After the merger of Tongcheng and eLong, the system needed to unify member data across multiple platforms (apps, mini‑programs) and handle rapidly increasing request volumes, reaching over 20,000 TPS during peak holidays.
Elasticsearch High‑Availability Solution
Dual‑Center Primary‑Backup Cluster
Two data centers (A and B) host separate ES clusters; the primary cluster runs in A, the backup in B. Writes go to the primary, and data is synchronized to the backup via MQ. In case of a primary failure, traffic is switched to the backup within seconds, and later synchronized back.
Traffic‑Isolation Three‑Cluster Architecture
Requests are classified into two priority groups: (1) order‑critical requests that must be high‑priority, and (2) marketing‑driven high‑TPS requests that can be isolated. A dedicated ES cluster handles the marketing burst traffic, preventing it from affecting the primary order‑critical cluster.
Deep ES Optimizations
Balanced shard distribution to avoid hotspot nodes.
Thread‑pool size limited to cpu_core * 3 / 2 + 1 to prevent CPU thrashing.
Shard size kept under 50 GB.
Removed unnecessary text fields, keeping only keyword for member lookups.
Used filter instead of query to skip relevance scoring.
Performed result sorting in the member service JVM to reduce ES load.
Added routing keys to target specific shards, cutting unnecessary broadcast queries.
These tweaks dramatically reduced CPU usage and improved query latency.
Redis Caching Strategy
Initially the member system avoided caching due to real‑time consistency requirements, but a sudden spike from a ticket‑blind‑box event prompted the introduction of a cache.
Resolving ES‑to‑Redis Inconsistency
Because ES is near‑real‑time (≈1 s delay), a race could cause stale data to be written back to Redis. The solution added a 2‑second distributed lock around ES updates and deferred cache deletion, ensuring that concurrent reads do not overwrite fresh data.
Dual‑Center Multi‑Cluster Redis
Two Redis clusters are deployed in data centers A and B. Writes are performed to both (dual‑write) and reads are served locally, providing seamless failover if one center goes down.
High‑Availability Member Primary Database
MySQL Dual‑Center Partitioned Cluster
Member data (over 10 billion rows) is sharded into more than 1,000 partitions, each holding roughly one million rows. The cluster follows a 1‑master‑3‑slave model, with the master in A and slaves in B, synchronized over a dedicated link with sub‑millisecond latency.

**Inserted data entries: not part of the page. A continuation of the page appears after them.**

Within r2SCAN+rVV10, C16H8Se3 in P212121 is found to have an atomic volume of 11.6 Å³/atom.
Within DFT-PBEsol, hcp Mg in P6_3/mmc, #194 is found to have a lowest Γ-point phonon frequency excluding acoustic modes (imaginary reported as negative) of 126.7 cm-1.
TaAsP in P2/c, #13 was studied in DFT-PBEsol, where its atomic volume equals 16.7 Å³/atom.
Mg3SSeTe in Imm2, #44 was studied in MACE-MPA-0 (machine-learned potential), where its lowest Γ-point phonon frequency excluding acoustic modes (imaginary reported as negative) equals 57.56 cm-1.
Within DFT-PBEsol, ordered Sn0.5Si6.5Pb in P-42m, #111 (-2.4% biaxial strain in the (001) plane) is found to have a strain-induced change in total energy of 11.20 meV per atom and an average of the two in-plane principal stresses (tension taken as positive) of -3.365 GPa.
Ag3Pt in I4/mmm, #139 was studied in DFT-HSE06, where its Debye temperature from elastic constants equals 225.7 K.
Within DFT-PBEsol, rocksalt ZnTe in Fm-3m, #225 is found to have an average DOS within approximately ±0.2 eV of the Fermi level of 0.504 states/eV per atom, an arithmetic mean of the Voigt and Reuss shear moduli of 26.13 GPa, an E_VRH of 69.14 GPa, a C11 of 119.3 GPa, a C12 of 38.06 GPa and a C44 of 19.29 GPa. In the lab, ZnTe (F-43m) shows a shear modulus of 23.5 GPa and a Young's modulus of 61 GPa (literature aggregate value).
PbBe3S4 in P-43m, #215 was studied in PBEsol+D3(BJ), where its electron effective mass m* equals 0.70 m0.
Within DFT-r2SCAN, Ga5Cu2Ti in I4/mmm, #139 (-1% biaxial strain in the (001) plane) is found to have a calculated E_gap of 0.00 eV.
Within MACE-MPA-0 (machine-learned potential), Y4CdAuZn2 in Pmm2 is found to have an atomic volume of 24.0 Å³/atom.
Within ωB97X, Cs2MoOBr5 in I4mm is found to have a largest local magnetic moment (spin contribution) of 0.928 μ_B.
Within rSCAN, SbP in C2/m, #12 is found to have an average DOS within approximately ±0.2 eV of the Fermi level of 0.209 states/eV per atom and an average Fermi velocity of 10.52 10⁵ m/s.
Within MVS, Al4Ni3Ru2Ti in P4mm, #99 is found to have a calculated E_gap of 0.00 eV.
cubic perovskite NiTlF3 (+1% biaxial strain in the (110) plane) was studied in DFT-PBEsol, where its magnetic moment per atom equals 0.00 μB/atom. As measured, unstrained NiTlF3 (6H, P63/mmc) has a saturation moment per atom of 0.084 μB (77 K).
Ba2SrY3Ag3Al3 in Imm2 was studied in SevenNet-0 (machine-learned potential), where its enthalpy of formation equals -0.15 eV per atom.
GaAg7 in Pmmm, #47 was studied in PET-OMAD-S (machine-learned potential), where its bulk modulus equals 109 GPa.
MgMoF6 in P-31c (-0.8% biaxial strain in the (0001) plane) was studied in DFT-HSE06, where its lattice parameter a equals 5.028 angstrom, its unit cell dimension c equals 9.548 angstrom, its density ρ equals 3.722 g/cm3, its ⟨d_NN⟩ equals 1.958 angstrom, its shortest F–neighbor distance in the first coordination shell equals 1.953 angstrom and its first-shell F bond distance (max.) equals 1.998 angstrom.
NiPdCo6 in Pmm2, #25 was studied in DFT-PBEsol, where its atomic volume equals 11.0 Å³/atom.
Within DFT-PBEsol, Ti4N2O5 in I4cm, #108 is found to have a lowest Γ-point phonon frequency excluding acoustic modes (imaginary reported as negative) of 98.41 cm-1, a direction-averaged optical dielectric constant of 9.748 and a directionally averaged long-wavelength refractive index of 3.122.
Within DFT-r2SCAN, Ga4CuNi5 in P4/mmm, #123 is found to have an atomic volume of 11.7 Å³/atom.
Within DFT-HSE06, a two-dimensional crystal of ordered GeS1.5Te0.5 (-0.8% biaxial strain in its plane) is found to have a vacuum work function of 5.19 eV.
Ti2FeAuCo2Al2 in P-4m2 (+1.5% biaxial strain in the (001) plane, other dimensions held) was studied in DFT-PBEsol, where its ⟨d_NN⟩ equals 2.548 angstrom, its shortest Al–neighbor distance in the first coordination shell equals 2.544 angstrom and its first-shell Al bond distance (max.) equals 2.971 angstrom.
Within DFT-r2SCAN, InCd2Ag3Ba3Ge6 in F222, #22 is found to have a first-shell In bond distance (max.) of 2.788 angstrom.
InGa3Sb3As in R3m (-1% uniaxial strain along [11-20]) was studied in DFT-HSE06, where its calculated lowest direct band-gap energy E_dir equals 0.526 eV.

Calculated properties

With rev-vdW-DF2, we obtain for AuSiSr (No. 119) a mean density of states in a window of roughly ±0.2 eV centred on EF of 0.536 states/eV per atom.
With PBE0, we obtain for Hf2TiSiC4 (P3m1) (at 8 GPa) a computed band-gap energy of 2.26 eV.
With CHGNet 0.3.0 (machine-learned potential), we obtain for CHf₃O₂ (No. 71) ((001) in-plane biaxial strain of -2%) an E_strain of 10.51 meV/atom and an average in-plane stress (tensile positive) of -6.825 GPa.
With DFT (r2SCAN), we obtain for ZrGe (Pnma) a formation energy per atom of -0.88 eV/atom.
With DFT (r2SCAN), we obtain for MoSi₈TaW₂ (No. 47) an intrinsic resistivity at 300 K of 24.3 μΩ cm.
With TM, we obtain for AgZn₃ (No. 187) a volume of 14.6 Å³ per atom.
With DFT (r2SCAN), we obtain for AgAlSTe (No. 24) a theoretical density of 4.777 g cm⁻³, an average nearest-neighbour interatomic distance of 2.450 angstrom, a length of lattice vector a of 5.893 angstrom, a b of 6.280 angstrom, a c lattice constant of 11.06 angstrom and an average distance from the Al site to its 4 nearest neighbors of 2.439 angstrom.
With PET-OMAD-S (machine-learned potential), we obtain for Cs₄Sb₂Zn (No. 166) a formation energy per atom of -0.45 eV/atom.
With GAM, we obtain for HfNiPtSi₂ (No. 119) a mean density of states in a window of roughly ±0.2 eV centred on EF of 0.556 states/eV per atom, a GH of 82.33 GPa, a modulus of elasticity (Hill average) of 218.8 GPa, an elastic modulus C11 of 245.5 GPa, an elastic modulus C12 of 202.3 GPa and an elastic modulus C13 of 167.6 GPa.
Calculations on CN₃Ta₂V₂ (No. 25) with DFT (r2SCAN) yield an intrinsic resistivity at 300 K of 36.8 μΩ cm.
Calculations on rock-salt MgSe (Fm-3m) (-1.2% uniaxial strain along [001]) with hybrid DFT (HSE06) yield a computed band-gap energy of 2.59 eV. Experimentally, unstrained MgSe (zinc blende, F-43m) has a band gap of 4.05 eV (300 K).
Calculations on Cd₄O₈SiSn (No. 82) with r2SCAN+D3(BJ)-ATM yield a me* of 0.27 m0.
With HSE06+D3(BJ), we obtain for Se₆SnTaTi (No. 156) ((101̄0) in-plane biaxial strain of -2%) a computed band-gap energy of 0.00 eV.
With hybrid DFT (HSE06), we obtain for CuKMgS₂ (No. 13) a lowest zone-center optical phonon frequency (negative if imaginary) of 50.67 1/cm.
Calculations on Al₄N₅Sc (No. 119) with B3PW91 yield a computed lowest direct bandgap of 4.231 eV. In experiments on Sc0.20Al0.80N (wurtzite, P63mc), the band gap is 5.4 eV (film, optical absorption).
Calculations on CaZnAl6 (P4/mmm) with MACE-MPA-0 (machine-learned potential) yield a formation energy per atom of -0.11 eV/atom.
With TASK, we obtain for CdHgS₄Zn₂ (No. 111) (strained +3.6% in shear between [110] and [001]) a computed band-gap energy of 2.18 eV.
With DFT (r2SCAN), we obtain for Cd₂Pb₂S₃Te (No. 8) (+0.8% [010] uniaxial strain) (remark: doubtful: this method may have relaxed the cell to another structure than the given one; without LO-TO splitting) a highest phonon wavenumber at q = 0 (without LO–TO splitting) of 231 1/cm.
With HSE03+SOC, we obtain for NiTa₂V₃ (No. 166) a computed band-gap energy of 0.00 eV.
With DFT (PBEsol), we obtain for CuMnZn₆ (No. 123) (remark: doubtful: it relaxed to a cell whose proportions differ from the given one's by over 8%) a volume of 13.1 Å³ per atom.
With hybrid DFT (HSE06), we obtain for GeLiRuTa (No. 216) a computed lowest direct bandgap of 2.237 eV.
Calculations on SiTiV (No. 129) with DFT (LDA) yield a formation energy per atom of -0.72 eV/atom.
Calculations on BaH₆Ir (No. 166) with DFT (PBEsol) yield a volume of 11.4 Å³ per atom.
Calculations on Sc2AlN3 (Immm) (-1.5% uniaxial strain along [001]) with M05-2X yield a computed lowest direct bandgap of 5.949 eV.
With r2SCAN+SOC, we obtain for AlAsBi₃Ga₃ (No. 6) (lattice fixed to that of Ga₃AlSb₃As) a mean density of states in a window of roughly ±0.2 eV centred on EF of 0.056 states/eV per atom.
Calculations on Mg₂PtZn₃ (No. 166) with r2SCAN+SOC yield a mean density of states in a window of roughly ±0.2 eV centred on EF of 0.252 states/eV per atom.
With r2SCAN+D3(BJ)-ATM, we obtain for AgAlCd₂Te₄ (No. 121) (under 4.5 GPa pressure) a computed band-gap energy of 1.71 eV.
With mBEEF, we obtain for CSc₆Sn₂ (No. 225) a volume of 20.7 Å³ per atom.
With DFT (PBEsol), we obtain for BaMnSO (P21/m) a GH of 36.02 GPa, a modulus of elasticity (Hill average) of 91.18 GPa, a maximum zone-centre vibrational frequency of the computational cell of 626.2 1/cm, a Poisson's ratio (Voigt–Reuss–Hill average) of 0.266, an aggregate compressional wave velocity VP of 4.632 km s⁻¹ and a polycrystalline shear wave velocity of 2.617 km s⁻¹.
Calculations on CsH₂PdRb (No. 160) with DFT (PBEsol) yield a me* of 0.76 m0.
With r2SCANh, we obtain for Al₅As₂PSb₂ (No. 44) a computed lowest direct bandgap of 1.743 eV.
Calculations on AlPt₆Ta (No. 123) with r2SCAN-L yield a mean density of states in a window of roughly ±0.2 eV centred on EF of 0.189 states/eV per atom.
Compound; Symmetry; System; Functional; Remark; Result; expt.
B2 PtTi; Pm-3m; -; EAM (force field); -; V/N 17 A^3/atom; volume = 16.26 Å³/atom (diffraction)
antifluorite SnMg2; -; -; DFT-PBEsol; -; "polycrystalline longitudinal sound velocity 4.739 km s⁻¹; polycrystalline transverse sound velocity 2.779 km s⁻¹; Debye temperature ΘD from the average sound velocity 311.8 K"; Debye temperature = 340 K (from elastic constants, from measured elastic constants)
rhombohedral TiSrO3; R3m; -; GW (G0W0 from PBE); -; calculated smallest valence-to-conduction band gap at the same k-point 4.219 eV; TiSrO3 (cubic perovskite): smallest direct gap = 3.75 eV (298 K, Gamma-Gamma)
monoclinic BiNaO2; C2/c; uniaxially strained by -1.5% along [001]; DFT-PBE; -; "a-axis lattice constant 7.341 Å; b-axis length 7.354 Å; c lattice constant 5.893 Å; volumetric mass density 6.852 g cm⁻³; mean nearest-neighbor separation 2.212 Å; min. Bi–1NN distance 2.137 Å"; BiNaO2 (C2/c): a = 7.392, b = 7.255, c = 5.882 Å (diffraction, on the paper's own axes)
HfZr3O8; Amm2; +0.75% biaxial strain in the (001) plane; HSE06@PBE; -; calculated smallest valence-to-conduction band gap at the same k-point 6.147 eV; -
cubic perovskite PbCsF3; -; -; PET-MAD-S 1.6 (machine-learned potential); -; "G_VRH 16.73 GPa; E_Hill 44.45 GPa; single-crystal elastic constant C11 93.79 GPa; single-crystal elastic constant C12 17.98 GPa; single-crystal elastic constant C44 8.97 GPa; VRH Poisson's ratio 0.329"; -
monoclinic NbTaLi2O6; C2; uniaxial strain ∥ [010]: +1.5%, transverse dimensions constant; MACE-MPA-0 (machine-learned potential); -; "strain energy Es 1.619 meV per atom; tension-positive uniaxial stress 2.720 GPa"; -
Pb2SSe; R-3m; +3% biaxial strain in the (11-20) plane, other dimensions held; DFT-HSE06; -; calculated band gap 1.0 eV; unstrained PbS0.5Se0.5 (alloy, Fm-3m): band gap = 0.33 eV (300 K)
monoclinic Pb3Cd5Te8; Cm; -; DFT-PBE; -; V/N 37 A^3/atom; -
GaAlP2; P-4m2; +1.2% biaxial strain in the (110) plane; rSCAN; -; "strain energy Es 2.565 meV per atom; mean in-plane normal stress in the tension-positive convention 1.692 GPa"; -
triclinic CrCuSr2F10; P-1; -; DFT-r2SCAN; -; magnetic moment per atom 0.2 μB/atom; -
cubic Al3InAs4; P-43m; uniaxial strain ∥ [001]: +2.25%, transverse dimensions constant; DFT-PBE; -; "mean nearest-neighbor separation 2.531 Å; min. In–1NN distance 2.655 Å; largest In–ligand distance in the first coordination shell 2.655 Å"; -
rhombohedral AlGaO3; R-3; R-3 ordering, 62% unlike pairs; DFT-PBE; -; total-energy difference E − E(ordered R3c) 13.02 meV per atom; -
NbRu3O8; R-3; -1.2% uniaxial strain along [1-100]; GFN1-xTB (tight binding); -; V/N 10 A^3/atom; -
BaCaVO4; I4mm; -; DFT (LDA); -; ΔHf -3.1 eV atom⁻¹; -
orthorhombic CSi7; Amm2; biaxially strained by +1.2% in the (100) plane; DFT-r2SCAN; -; "a-axis lattice constant 3.624 Å; b-axis length 7.445 Å; c lattice constant 10.52 Å; volumetric mass density 2.442 g cm⁻³; mean nearest-neighbor separation 2.157 Å; min. C–1NN distance 2.016 Å"; -
trigonal ZnHgCd2Se4; P3m1; -; DFT-r2SCAN; -; harmonic mean of the directional hole effective masses 0.180 m_e; -
tetragonal Ag2K3Rb3O2; P-4m2; -; PBE0@PBE; -; calculated band gap 2.2 eV; -
SnWO5; Pm; at 10 GPa; DFT-PBE; -; relative volume change -9.133 %; -
monoclinic Al3ScO6; Cm; -; vdW-DF; doubtful: it includes the strain energy of another functional's geometry; ΔHf -3.4 eV atom⁻¹; -
B1 SrO; -; uniaxially strained by +1% along [001]; DFT-PBEsol; without LO-TO splitting; maximum zone-center phonon frequency (no LO-TO splitting) 212 cm-1; unstrained SrO (Fm-3m): highest zone-centre phonon = 227 cm⁻¹ (infrared dielectric response)
tetragonal Ru2LaGe2; I4/mmm; biaxially strained by -1% in the (110) plane; DFT-PBEsol; -; lowest optical phonon frequency at Γ (imaginary shown as negative) 109.6 cm-1; -
orthorhombic AuIn2Sb3; Imm2; -; PBE+D3; -; near-Fermi-level density of states (DOS, window half-width ≈ 0.2 eV) 0.443 states/eV per atom; -
Mo3P; I-42m; -2.4% biaxial strain in the (001) plane; DFT-r2SCAN; -; "near-Fermi-level density of states (DOS, window half-width ≈ 0.4 eV) 0.645 states/eV per atom; strain energy Es 24.68 meV per atom; mean in-plane normal stress in the tension-positive convention -11.51 GPa"; -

Smooth Migration from SQL Server to MySQL
The migration employs a three‑stage approach: full data sync, real‑time dual‑write, and gradual traffic gray‑release (A/B testing). Automatic retry, logging, and manual verification ensure data consistency throughout.
MySQL + Elasticsearch Backup
To guard against DAL component failures, member data is also written to an ES backup cluster. If MySQL becomes unavailable, reads are switched to ES until MySQL recovers.
Abnormal Member Relationship Governance
Complex bugs caused cross‑account binding errors, leading to privacy breaches and financial loss. The team implemented deep code‑level checks and automated remediation to prevent such anomalies.
Refined Flow‑Control and Degradation Strategies
Hotspot throttling limits excessive requests from a single member ID; per‑caller flow rules protect against buggy client loops; global thresholds reject traffic that would overwhelm the system. Degradation is triggered by average response time spikes or high error rates, automatically circuit‑breaking affected paths.
Conclusion
The combination of dual‑center ES, Redis, and MySQL clusters, together with meticulous traffic isolation, optimization, and graceful migration techniques, delivers a resilient, scalable membership platform capable of handling billions of users and extreme traffic bursts.